▶ Your task
List every short name that the text on the cross-issue of shares defines, and give the full form that each one stands for.

This article is based on tax law for the tax year ending 28 February 2016

Author: Lesedi Seforo (SAIT)

National Treasury hosted a workshop on the 26th of March 2015 to discuss commentary received from industry regarding the cross-issue of shares dealt with in paragraph 11(2)(b) of the Eighth Schedule to the Income Tax Act No. 58 of 1962 (hereinafter ‘the Act’). SAIT attended the workshop and wishes to provide feedback to its members.

Background

Prior to the amendment brought about by the Taxation Laws Amendment Act (No. 31 of 2013) ("TLAA”), paragraph 11(2)(b) stated that there was no disposal of an asset where a company issued shares. The amendment provided an exception to this rule in instances where a resident company issues shares in exchange for shares in a foreign company. This effectively subjects the issue of such shares to capital gains tax (‘CGT’).  Although the main intention was to target the cross-issue of shares, the legislation hits any share-for-share exchange where any foreign shares are received in exchange for the issue of South African shares.

According to the Explanatory Memorandum on the Taxation Laws Amendment Bill, 2013:

The income tax framework seeks to strike a balance between permissible tax-free restructuring and the shifting of value offshore in order to effect an indirect corporate migration…

Many of the transactions of concern involve the dual cross-issue of shares between a resident and a non-resident. The purpose of the cross-issue is to shift control offshore free of tax. Many of these transactions also have the added benefit of the participation exemption, whereby the foreign shares received by the domestic transferor are also free of tax upon the subsequent disposal.

The anti-avoidance rules has subsequently come under heavy criticism as being overly broad.  The new anti-avoidance rule essentially makes the creation of a section 9I headquarter company impossible without paying a heft entry tax.  The new rule also ends the formation of most (if not all) other South African gateway structures.

▶ Provided information
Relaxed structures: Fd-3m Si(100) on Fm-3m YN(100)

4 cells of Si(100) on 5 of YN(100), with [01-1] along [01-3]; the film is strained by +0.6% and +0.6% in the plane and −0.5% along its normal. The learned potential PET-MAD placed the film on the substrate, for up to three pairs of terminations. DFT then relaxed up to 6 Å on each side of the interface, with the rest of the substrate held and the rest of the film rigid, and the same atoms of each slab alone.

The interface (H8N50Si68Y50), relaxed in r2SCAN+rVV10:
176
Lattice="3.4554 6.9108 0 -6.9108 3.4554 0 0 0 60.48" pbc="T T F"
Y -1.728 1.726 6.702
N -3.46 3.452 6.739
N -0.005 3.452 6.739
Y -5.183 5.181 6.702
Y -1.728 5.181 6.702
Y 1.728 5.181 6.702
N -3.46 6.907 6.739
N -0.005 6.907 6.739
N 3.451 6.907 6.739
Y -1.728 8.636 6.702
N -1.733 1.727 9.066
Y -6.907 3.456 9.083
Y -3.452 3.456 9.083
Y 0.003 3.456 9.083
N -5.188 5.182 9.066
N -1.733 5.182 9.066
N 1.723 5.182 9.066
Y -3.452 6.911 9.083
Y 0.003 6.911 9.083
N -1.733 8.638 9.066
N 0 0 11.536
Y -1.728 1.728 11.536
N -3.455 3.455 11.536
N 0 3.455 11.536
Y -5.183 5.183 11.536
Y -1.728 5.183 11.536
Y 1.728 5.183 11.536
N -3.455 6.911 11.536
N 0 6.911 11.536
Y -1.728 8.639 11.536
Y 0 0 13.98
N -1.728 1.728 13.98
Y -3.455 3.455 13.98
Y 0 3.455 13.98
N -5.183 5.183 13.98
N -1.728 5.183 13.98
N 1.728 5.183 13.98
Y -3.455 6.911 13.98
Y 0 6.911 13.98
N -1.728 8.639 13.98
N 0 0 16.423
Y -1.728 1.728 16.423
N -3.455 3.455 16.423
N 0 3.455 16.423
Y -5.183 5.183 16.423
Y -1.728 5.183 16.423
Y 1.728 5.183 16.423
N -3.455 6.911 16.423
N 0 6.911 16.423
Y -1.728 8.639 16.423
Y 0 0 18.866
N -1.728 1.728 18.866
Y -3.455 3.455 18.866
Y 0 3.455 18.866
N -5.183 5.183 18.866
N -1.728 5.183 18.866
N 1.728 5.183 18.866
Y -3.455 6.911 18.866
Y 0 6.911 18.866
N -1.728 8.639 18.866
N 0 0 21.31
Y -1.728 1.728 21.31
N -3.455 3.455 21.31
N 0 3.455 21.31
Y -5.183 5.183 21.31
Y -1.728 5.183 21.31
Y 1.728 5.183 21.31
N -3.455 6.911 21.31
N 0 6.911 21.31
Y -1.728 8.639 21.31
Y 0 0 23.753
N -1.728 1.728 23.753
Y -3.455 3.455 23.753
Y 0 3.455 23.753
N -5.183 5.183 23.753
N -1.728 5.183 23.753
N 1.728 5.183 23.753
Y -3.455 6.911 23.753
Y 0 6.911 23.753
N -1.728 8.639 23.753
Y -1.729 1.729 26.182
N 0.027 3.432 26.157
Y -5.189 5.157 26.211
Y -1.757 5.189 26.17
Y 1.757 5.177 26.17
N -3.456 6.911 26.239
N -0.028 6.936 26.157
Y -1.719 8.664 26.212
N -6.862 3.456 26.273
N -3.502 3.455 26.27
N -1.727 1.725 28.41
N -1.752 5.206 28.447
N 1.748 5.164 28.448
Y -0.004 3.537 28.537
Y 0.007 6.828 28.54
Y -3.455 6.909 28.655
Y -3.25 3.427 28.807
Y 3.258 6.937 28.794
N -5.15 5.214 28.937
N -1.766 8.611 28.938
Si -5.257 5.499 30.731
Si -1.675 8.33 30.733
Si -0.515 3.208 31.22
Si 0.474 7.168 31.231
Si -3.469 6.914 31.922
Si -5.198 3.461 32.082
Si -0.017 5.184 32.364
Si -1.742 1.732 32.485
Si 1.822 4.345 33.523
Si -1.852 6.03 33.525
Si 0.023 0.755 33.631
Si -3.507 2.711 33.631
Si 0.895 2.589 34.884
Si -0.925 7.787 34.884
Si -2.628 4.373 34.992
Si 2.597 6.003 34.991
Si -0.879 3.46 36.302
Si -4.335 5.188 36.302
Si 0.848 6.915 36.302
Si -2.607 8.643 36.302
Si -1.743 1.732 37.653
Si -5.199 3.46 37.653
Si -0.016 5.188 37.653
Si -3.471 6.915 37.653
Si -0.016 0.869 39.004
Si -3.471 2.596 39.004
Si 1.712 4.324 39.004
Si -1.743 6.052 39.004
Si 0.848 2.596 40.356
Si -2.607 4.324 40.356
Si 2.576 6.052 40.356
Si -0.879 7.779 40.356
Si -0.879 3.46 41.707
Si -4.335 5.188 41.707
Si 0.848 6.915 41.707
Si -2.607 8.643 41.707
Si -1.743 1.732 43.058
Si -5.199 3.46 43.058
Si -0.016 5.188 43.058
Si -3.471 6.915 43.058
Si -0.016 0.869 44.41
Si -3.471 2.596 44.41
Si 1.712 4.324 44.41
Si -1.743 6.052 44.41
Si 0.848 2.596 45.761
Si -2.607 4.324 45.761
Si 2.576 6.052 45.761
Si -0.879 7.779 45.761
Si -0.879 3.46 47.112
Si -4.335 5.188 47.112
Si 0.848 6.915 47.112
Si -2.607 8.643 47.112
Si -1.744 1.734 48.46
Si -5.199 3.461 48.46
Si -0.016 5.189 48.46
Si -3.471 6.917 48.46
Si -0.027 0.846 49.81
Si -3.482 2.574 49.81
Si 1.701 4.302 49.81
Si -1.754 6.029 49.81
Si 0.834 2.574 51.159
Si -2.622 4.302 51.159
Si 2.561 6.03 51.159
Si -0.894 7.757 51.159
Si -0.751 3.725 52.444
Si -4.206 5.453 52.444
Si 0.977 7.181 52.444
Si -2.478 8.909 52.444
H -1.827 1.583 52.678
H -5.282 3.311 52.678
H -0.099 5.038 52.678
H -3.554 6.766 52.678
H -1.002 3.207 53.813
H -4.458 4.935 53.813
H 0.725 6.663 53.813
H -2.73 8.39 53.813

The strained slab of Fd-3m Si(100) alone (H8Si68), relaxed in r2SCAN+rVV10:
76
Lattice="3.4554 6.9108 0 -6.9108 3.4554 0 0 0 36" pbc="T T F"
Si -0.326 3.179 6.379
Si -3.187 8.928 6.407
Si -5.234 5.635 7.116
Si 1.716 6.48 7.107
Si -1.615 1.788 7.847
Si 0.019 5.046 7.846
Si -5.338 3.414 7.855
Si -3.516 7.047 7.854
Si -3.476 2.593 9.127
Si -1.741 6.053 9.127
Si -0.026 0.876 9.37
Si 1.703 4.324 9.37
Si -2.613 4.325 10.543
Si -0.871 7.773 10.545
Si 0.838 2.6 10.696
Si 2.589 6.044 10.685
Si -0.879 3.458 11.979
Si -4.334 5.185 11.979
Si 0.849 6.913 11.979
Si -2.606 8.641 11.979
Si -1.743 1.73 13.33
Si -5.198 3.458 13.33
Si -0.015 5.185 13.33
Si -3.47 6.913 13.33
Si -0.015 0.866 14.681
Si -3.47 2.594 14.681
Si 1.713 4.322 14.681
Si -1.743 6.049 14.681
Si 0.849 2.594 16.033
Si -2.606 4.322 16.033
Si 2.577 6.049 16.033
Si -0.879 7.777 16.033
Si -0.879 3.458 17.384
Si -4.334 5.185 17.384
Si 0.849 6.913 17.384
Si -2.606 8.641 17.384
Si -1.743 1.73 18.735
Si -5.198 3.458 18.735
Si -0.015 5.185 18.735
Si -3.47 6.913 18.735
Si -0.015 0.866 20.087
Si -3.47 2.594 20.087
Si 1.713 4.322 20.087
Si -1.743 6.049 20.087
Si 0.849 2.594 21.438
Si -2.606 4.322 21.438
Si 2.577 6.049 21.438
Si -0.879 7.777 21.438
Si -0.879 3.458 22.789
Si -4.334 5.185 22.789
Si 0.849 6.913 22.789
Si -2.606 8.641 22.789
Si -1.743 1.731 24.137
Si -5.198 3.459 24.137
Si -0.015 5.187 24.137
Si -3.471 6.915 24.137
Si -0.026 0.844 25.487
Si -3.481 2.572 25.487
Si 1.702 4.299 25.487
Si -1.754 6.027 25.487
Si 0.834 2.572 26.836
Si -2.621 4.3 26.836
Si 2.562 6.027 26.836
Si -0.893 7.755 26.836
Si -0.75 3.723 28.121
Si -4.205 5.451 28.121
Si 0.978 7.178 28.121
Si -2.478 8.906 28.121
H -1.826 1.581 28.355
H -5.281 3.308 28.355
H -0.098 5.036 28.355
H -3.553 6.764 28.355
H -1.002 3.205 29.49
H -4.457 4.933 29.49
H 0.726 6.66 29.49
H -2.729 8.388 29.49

▶ Exercise result
- "the Act": the Income Tax Act No. 58 of 1962
- "TLAA": the Taxation Laws Amendment Act (No. 31 of 2013)
- "CGT": capital gains tax